Yet I do also do a great deal of targeted research and landscape creation to order to build up as grounded a reality as I can manage.

SO: I build a basic scaffolding (the big picture) and enough details to give me a fundamental sense of place. From that point forward big and small develop in tandom. The map reveals the territory. Details limn the culture.

For the Crossroads trilogy I put together several 3-ring binders with lists and lists of details, things like a list of the names of plants and foods, information on the gods and the cosmology, and even a cost of living table (so useful!). [A wiki would serve the same purpose.] By having them available for easy reference, it is easy to make things consistent and to build on what has come before.

As well, these details really do illuminate the larger culture in a way a long chronology of the land’s history would not (although I usually have a version of that, too). I find that material culture and the religious, cosmological, and artistic sensibilities of a place are crucial to the way I write.

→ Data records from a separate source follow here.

{"formula": "Al5NP4", "sg": "Imm2", "case": "-0.8% uniaxial strain along [010]", "xc": "PBE+D3", "electron band mass [mₑ]": 0.43}
{"formula": "FePtGeSi", "sg": "P21", "xc": "DFT (PBEsol)", "remark": "doubtful", "ΔE_f [eV/atom]": -0.35}
{"formula": "CrHfN2", "sg": "P-6m2", "xc": "LAK", "remark": "doubtful", "average Fermi velocity [10⁵ m/s]": 2.658}
{"formula": "Al2In2Na3K", "sg": "P-4m2", "case": "+1% uniaxial strain along [110], other dimensions held", "xc": "DFT (PBEsol)", "mean nearest-neighbor separation [Å]": 3.138, "d_min(Al–first shell) [Å]": 3.117, "maximum distance from Al to its first-shell neighbors [Å]": 3.774}
{"formula": "Sn2GeSi", "sg": "P-4m2", "xc": "r2SCAN+rVV10", "Debye temperature from elastic constants [K]": 303.5}
{"formula": "Ga2Al2GeO8", "sg": "C2/m", "xc": "MACE-MPA-0 (machine-learned potential)", "bulk modulus [GPa]": 161}
{"formula": "SrBa3O4", "sg": "Pm-3m", "xc": "DFT (PBE)", "direction-averaged hole mass m_h (harmonic mean) [mₑ]": 0.977}
{"formula": "Ag2P", "sg": "P6/mmm", "xc": "PBE+D3(BJ)", "calculated bandgap [eV]": 0.00}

hexagonal ScRu$_3$B$_2$ (P6/mmm), at the lattice parameters of LuRu$_3$B$_2$ by GAM -> DOS near E$_F$ (about ±0.2 eV) 0.672 states/eV per atom
tetragonal WAl (P4/nmm), at the lattice parameters of WSi by r2SCAN -> DOS near E$_F$ (about ±0.2 eV) 0.428 states/eV per atom, average Fermi velocity 4.681 10⁵ m/s
tetragonal Mg$_2$Y$_3$Li (P4/mmm) by r2SCAN -> DOS near E$_F$ (about ±0.2 eV) 1.146 states/eV per atom
cubic Si$_3$Ge (Fm$\bar{3}$m), at the lattice parameters of Ga$_3$Ge by vdW-DF-cx (remark: doubtful: the k-mesh, or the interpolation on it, may be too coarse) -> DOS near E$_F$ (about ±0.2 eV) 0.490 states/eV per atom, average Fermi velocity 12.88 10⁵ m/s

First-principles data

At the PBE level, a (100)-oriented ordered Ga0.5Al0.5As surface (space group C2, monoclinic) (14.2 Å film) shows an electron affinity χ of 4.23 eV.

According to HSE06@PBE, the (11-20) surface of MgBe2As2 (space group P-3m1) (15.1 Å film) has an electron affinity χ of 3.49 eV.

At the PBEsol level, a freestanding sheet of ScBiSb2Te6 (remark: doubtful) shows an electron affinity χ of 4.01 eV.

According to LAK, a (110)-oriented half-Heusler TiCoSb surface (12.5 Å film) has an electron affinity χ of 4.02 eV.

Simulation summary

1. NiAs-type IrSn (100) surface, 10.0 Å thick film: hybrid DFT (HSE06) calculated band gap 0.00 eV
2. tetragonal Zr₂ZnIn (100) surface (I4/mmm), 6.5 Å thick film: hybrid DFT (HSE06) calculated band gap 0.00 eV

First-principles data

crystal & space group & system & functional & result \\
\hline
Sc3In2N5 & Immm & - & MACE-MPA-0 (machine-learned potential) & volume 12.0 Å³ per atom \\
CaGa4O7 & C2/c, monoclinic & - & DFT (PBE) & lattice constant a 13.29 Å; lattice constant b 9.233 Å; lattice constant c 5.688 Å \\
FeCoMn2 & F-43m, cubic & - & LDA (VWN) & net moment 1.67 μB per atom \\
HfTi3N4 & Pmmm, orthorhombic & neutral v_N defect (site 2 of 3), 32-atom supercell, referenced to the pure elements & PET-MAD-S 1.6 (machine-learned potential) & defect formation energy 2.93 eV \\
Cd6SSe3Te2 & P3m1 & - & DFT (PBEsol) & shear modulus (Hill average) 13.97 GPa; Young's modulus (Hill average) 38.25 GPa; elastic constant C11 67.91 GPa; elastic constant C12 41.46 GPa; elastic constant C13 35.13 GPa \\
Ti2Nb5 & C2/m, monoclinic & (1 1 0) slab, 13.5 Å thick film & PET-OMAD-S (machine-learned potential) & surface energy 2.12 J/m² \\
Li2PdGa & F-43m, cubic & (1 1 0) slab, 10.6 Å thick film & DFT (PBEsol) & mean distance to the nearest neighbour 2.532 Å; distance between the film's outermost nuclei 9.152 Å; shortest distance between two atoms 2.474 Å \\
CuH & P63mc & neutral Cu vacancy, 48-atom cell, Cu-rich & MACE-MPA-0 (machine-learned potential) & defect formation energy -0.21 eV \\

Simulation summary

## Sn6Mg5Ca (space group #12)
optPBE-vdW results
remark: doubtful: it includes the strain energy of another functional's geometry
E_f: -0.20 eV atom⁻¹

## monoclinic As2Te3, Ta_As center (6-fold site), substitution level 1/12
r2SCAN+D3(BJ) results
lattice constant a: 14.48 Å
lattice parameter b: 4.078 Å
lattice parameter c: 9.937 Å
avg. dopant–NN distance (6 neighbors): 2.801 Å
atomic volume change ΔΩ/Ω0: -0.038 %

## PtAg3 (space group Pm-3m), Zn substituting for Ag, 1 in 24
OFR2 results
remark: doubtful: it includes the strain energy of another functional's geometry
substitution energy E_sub: -0.77 eV

## RhPt8Al2 (space group C2/m), (100) surface, 13.3 Å film
r2SCAN+SOC results
remark: doubtful: it includes the strain energy of another functional's geometry
E_surf: 2.01 J/m²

{"compound": "Ti2C", "space_group": "Fd-3m", "system": "Y(Ti) defect, 1 of 32 replaced", "method": "DFT-r2SCAN", "N(E) within ~0.4 eV of EF [states/eV per atom]": 0.517}
{"compound": "Rh5Ge2Si", "space_group": "Pbam", "method": "DFT-HSE06", "calculated band gap [eV]": 0.00}
{"compound": "MgZn2Te3(110) surface", "space_group": "C2221", "system": "film thickness 5.9 Å", "method": "DFT-PBEsol", "calculated direct gap Eg,dir [eV]": 2.354}
{"compound": "BaGdO3", "space_group": "R-3c", "system": "(10-10) surface, 7.1 Å film", "method": "DFT-r2SCAN", "ionisation energy [eV]": 5.00}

First-principles data

crystal, symmetry, case, functional, compression modulus [GPa], measured
ErCo₃Si₂, Imma, -, DFT (r2SCAN), 188, -
La₂CeO₅, R-3m, spin-restricted, DFT (r2SCAN), 140, -
SrLa₄Ti₄O₁₅, P321, -, DFT (r2SCAN), 168, -
NaBa₂AuO₄, P4/mmm, -, DFT (r2SCAN), 85, -
Na₂Sr₂Ti₄VSi₂O₁₆(PO₄), C2, -, DFT (r2SCAN), 106, -
LiAg₃Br₄, P-43m, -, r2SCAN+rVV10, 30, -
Zr₂Pd₂GaBi, P-4m2, -, DFT (r2SCAN), 124, -
YTiSi, P4/nmm, -, DFT (r2SCAN), 94, -
SrAu₂O₄, I4₁/a, -, DFT (r2SCAN), 109, -
half-Heusler HfPdSn, -, -, DFT (r2SCAN), 135, -
GdCo₁₂B₆, R-3m, -, DFT (r2SCAN), 217, -
fresnoite (Ba₂TiSi₂O₈), -, -, DFT-PBEsol, 87, "bulk modulus = 77.6 GPa (fresnoite, 298 K, adiabatic)"
KBr3, Pnnm, -, r2SCAN+rVV10, 12, -
zinc-blende ZnTe, -, -, DFT (r2SCAN), 50, "bulk modulus = 52 GPa (zincblende, powder, high-pressure XRD)"
La2ThO5, R-3m, -, DFT (r2SCAN), 140, -
NaGaTe₂, I4/mcm, -, r2SCAN+rVV10, 27, -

I want to know how they grow food and how exchange works in the culture, not just a list of kings or wars.

Characters have an identity that has to do with who they are, where they live, and who their ancestors are/background is. People do not live in a vacuum; they are influenced by their surrounding culture(s) and by their interactions, by their upbringings and their assumptions and elements such as their basic material well being and their understanding of how society and the people around them view them and what their space may be or should be in society.

My goal is always to create an architecture of a world that has both the frame and the ornament, if you will. I have to have a sense of what I want to build before I can truly start but I also have to leave myself open to the unexpected discovery. For me, the heart of world-building lies in that balance.